I've always understood the origin of bowl games, which were by definition post-season exhibitions. They didn't matter for conference standings because the conference regular season was over. Until the late 60s and early 70s, they didn't even impact the final wire service rankings. And even when that changed for good in 1974, they still only mattered if you really cared about the beauty pageant that was the subjectively voted final Top 20 or Top 25.
I always wanted my team to win rather than lose, of course, but there's just not that much of import on the line in the bowl games outside of a subjective and sometimes arbitrary ranking of teams from some biased sportswriters and/or coaches.
I guess I look at the bolded part and feel like it sort of warps things a bit.
For the vast majority of college football games, there's not that much of import on the line, and what is important is important to a relatively small group in the vast tapestry of all this. Now I acknowledge, a bowl is lesser, but I think declaring it meaningless exhibition feeds a corrosive attitude that reduces the meaning it could have. And while that meaning ain't as high as Texas-Texas A&M, it seems like the minor meaning should be worth celebrating to a degree.

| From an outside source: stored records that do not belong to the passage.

# Predictions of a model fitted to DFT for materials that may not exist

junction between In0.0625Al0.9375As0.3125Sb0.6875 and InAlAs (In fraction 0.4375), coherently strained to (110)-oriented InP by ML-HSE06 + spin-orbit coupling (remark: this method failed a lab check) → conduction band offset of In0.4375Al0.5625As with respect to In0.0625Al0.9375As0.3125Sb0.6875 -0.22 eV
junction between AlGaAs (Al fraction 0.125) and In0.3125Al0.6875As0.875P0.125, coherently strained to (001)-oriented InP by ML-HSE06 + spin-orbit coupling (remark: this method failed a lab check) → conduction band offset of In0.3125Al0.6875As0.875P0.125 with respect to Al0.125Ga0.875As 0.48 eV
junction between In0.125Al0.3125Ga0.5625N and InGaN (In fraction 0.0625), coherently strained to (0001)-oriented GaN by ML-HSE06 + spin-orbit coupling (remark: this method failed a lab check) → conduction band offset of In0.0625Ga0.9375N with respect to In0.125Al0.3125Ga0.5625N -0.16 eV
junction between GaSb and AlAsSb (Sb fraction 0.8125), coherently strained to (001)-oriented GaSb by ML-HSE06 + spin-orbit coupling (remark: this method failed a lab check) → conduction band offset of AlAs0.1875Sb0.8125 with respect to GaSb 0.33 eV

ML estimates for possibly hypothetical materials (not calculations):

[ML-DFT (r2SCAN)] Pt4AsTe3 (R-3m): total density of states (TDOS) at E_F = 0.477 per eV per atom
[ML-DFT (r2SCAN)] CoRh4Be (P4/mmm): total density of states (TDOS) at E_F = 1.04 per eV per atom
Predictions of a model fitted to DFT.

According to ML-r2SCAN meta-GGA, a-Zr0.55Al0.37Si0.08O1.41N0.27 (remark: a learned potential made the glass) has a static relative permittivity of 17.6. At the ML-r2SCAN meta-GGA level, LaAu8Bi3(10-11) (R3m) shows a r2SCAN E_ad(OOH) of 2.87 eV.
## Ag6AsF12 (R-3, rhombohedral)
ML-r2SCAN results
cohesive energy: 3.07 eV/atom

## Ca6HfO8 (Fm-3m, cubic)
ML-HSE06 results
high-frequency polarizability α∞: 21.8 Å³ per formula unit

## Sr2PtNb4Ga3 (P-4m2)
ML-r2SCAN results
reflectance at a wavelength of 633 nm: 52.6 %

## PtTe2Al (Cmcm, orthorhombic)
ML-r2SCAN results
reflectance at a wavelength of 550 nm: 39.0 %

## Ni2Ti3O8 (C2/m, monoclinic)
ML-r2SCAN+U and HSE06 results
combined IR intensity of all vibrational modes: 16885 km/mol

## Ba2PdCu3Sb4 (P-4m2)
ML-r2SCAN results
reflectance at a wavelength of 450 nm: 42.8 %

## LaMnGa2Al (I-4m2, tetragonal)
ML-r2SCAN results
interband imaginary permittivity ε″ at 1.25 eV: 27.0

## PbIn12H12 (P31c)
ML-r2SCAN results
m*_DOS,h: 2.49 m₀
## Ba2CaMn3S3O5 (space group P1)
ML-r2SCAN+U results
hole mass (along c): 4.0 m_e

## tetragonal Na2RaS4Sn (space group I-42m)
ML-r2SCAN+rVV10 results
hole mass (along c): 1.54 m_e

## CaSiSeO6 (space group P-31c)
ML-r2SCAN meta-GGA results
hole mass (along c): 7.4 m_e

## triclinic Al2CaCdFrGdS7 (space group P-1)
ML-r2SCAN+rVV10 results
hole mass (along c): 4.4 m_e

## MgTi2O5 (space group Cmcm)
ML-r2SCAN meta-GGA results
hole mass (along c): 1.34 m_e

## monoclinic MnSc2Se4 (space group C2/m)
ML-r2SCAN meta-GGA results
hole mass (along c): 0.92 m_e

## monoclinic CuF11Sn3Zn (space group C2/c)
ML-r2SCAN meta-GGA results
hole mass (along c): 10.2 m_e

## orthorhombic Cs9Lu2N6Sc (space group Ibam)
ML-r2SCAN+rVV10 results
hole mass (along c): 1.99 m_e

Crystal	Space group	Method	Electron effective mass along the c axis [m_e]
Mg2BaTeO6	#148	ML-r²SCAN	0.59
Ga3In2Cu3P2S6	#121	ML-r2SCAN+rVV10	0.164
Nb4FeNiO12	#65	ML-r2SCAN+U	1.03
Ca2SrSbP	#99	ML-r2SCAN+rVV10	0.61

Properties predicted by machine learning (not calculations):

Calculations on ZrSe2 monolayer/Ag(110) with ML-r²SCAN+rVV10 yield an unrelaxed work of separation W_sep of 0.9 J/m2.
Calculations on a-As21Ge7Si3Se69 with ML-r2SCAN (remark: a learned potential made the glass) yield a zero-frequency dielectric constant of 9.
With ML-r²SCAN+rVV10, we obtain for orthorhombic Ba1 Na1 Si1 [#63] an estimated band-gap energy of 0.0 eV.
Calculations on BiMnS2I [C2/m] with ML-r²SCAN+rVV10 and PBEsol+U yield a high-frequency dielectric constant of 9.
With ML-r2SCAN, we obtain for the (211) surface of LaTi3B [Pm-3m] a surface formation energy of 1.6 J/m2.
With ML-r²SCAN with HSE06 band edges, we obtain for cobalt substituting for indium in tetragonal ordered In0.5Ga0.5P [#115] (defect formation energy minimized over growth conditions) (remark: further charges may be stable) a formation energy with the Fermi level at midgap of 1.3 eV.
Calculations on the amorphous ZrO2–Ba3Lu interface with ML-r2SCAN (remark: a learned potential made the glass) yield an unrelaxed work of separation of 3.3 J/m2.
Calculations on monoclinic Cs1 Hf1 K1 S3 [#15] with ML-r²SCAN+rVV10 yield an effective mass (holes) of 1.3 m_0.
With ML-r²SCAN+rVV10, we obtain for Fr2OsBr6 [Fm-3m] an effective mass (holes) of 6 m_0.
With ML-r²SCAN with HSE06 band edges, we obtain for a gold vacancy in tetragonal Au1 F4 Ni1 [#140] (defect formation energy minimized over growth conditions) (remark: further charges may be stable) a formation energy with the Fermi level at midgap of 1.0 eV.
Calculations on triclinic In1 O1 P1 S3 [#1] with ML-r2SCAN yield a CBM effective mass of 0.6 m_0.
With ML-r2SCAN, we obtain for a (11-1)-oriented monoclinic Pt2 Sc2 Sn1 surface [#15] a surface formation energy of 1.3 J/m2.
Learned estimates of DFT results for known or invented materials:

ZnTi2Se5 in Cmcm, (110) facet, from the bulk band edges | ML-HSE06 | ionization potential 5.63 eV
Cs4Cu2Cd5S8 in Pban, (111) facet, from the bulk band edges | ML-r²SCAN+rVV10 | ionization potential 4.00 eV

It's a football game. There's spirit of competition. There's people who put in a bunch of work getting to do the thing they like doing, working together, for the 13th time all year, and it can entertain us. All that work, and they don't get that many chances to put that to use, so a last one doesn't seem like the worst outcome. And if they win, the joy of victory looks pretty sweet, even if it's after winning in Boise or Yankee Stadium.
Growing up, a parent often told me when I didn't want to do something, you can look at it as shit or look at it as gold. I don't think bowls are gold, don't get me wrong. But wanting to call them meaningless exhibitions (and this is not to pick on you, just in general) strikes as looking at them as shit for the sake of doing so. The hipster urge to be cool by not caring.
I guess I come back to the idea football should be cool and fun, if possible. Hopefully that's true of small high schools to big colleges to the NFL. Preemptively dampening the cool/fun factor for these games, which has become sort of a corrosive common attitude, just seems like taking away from possible joy for ... I don't really know why.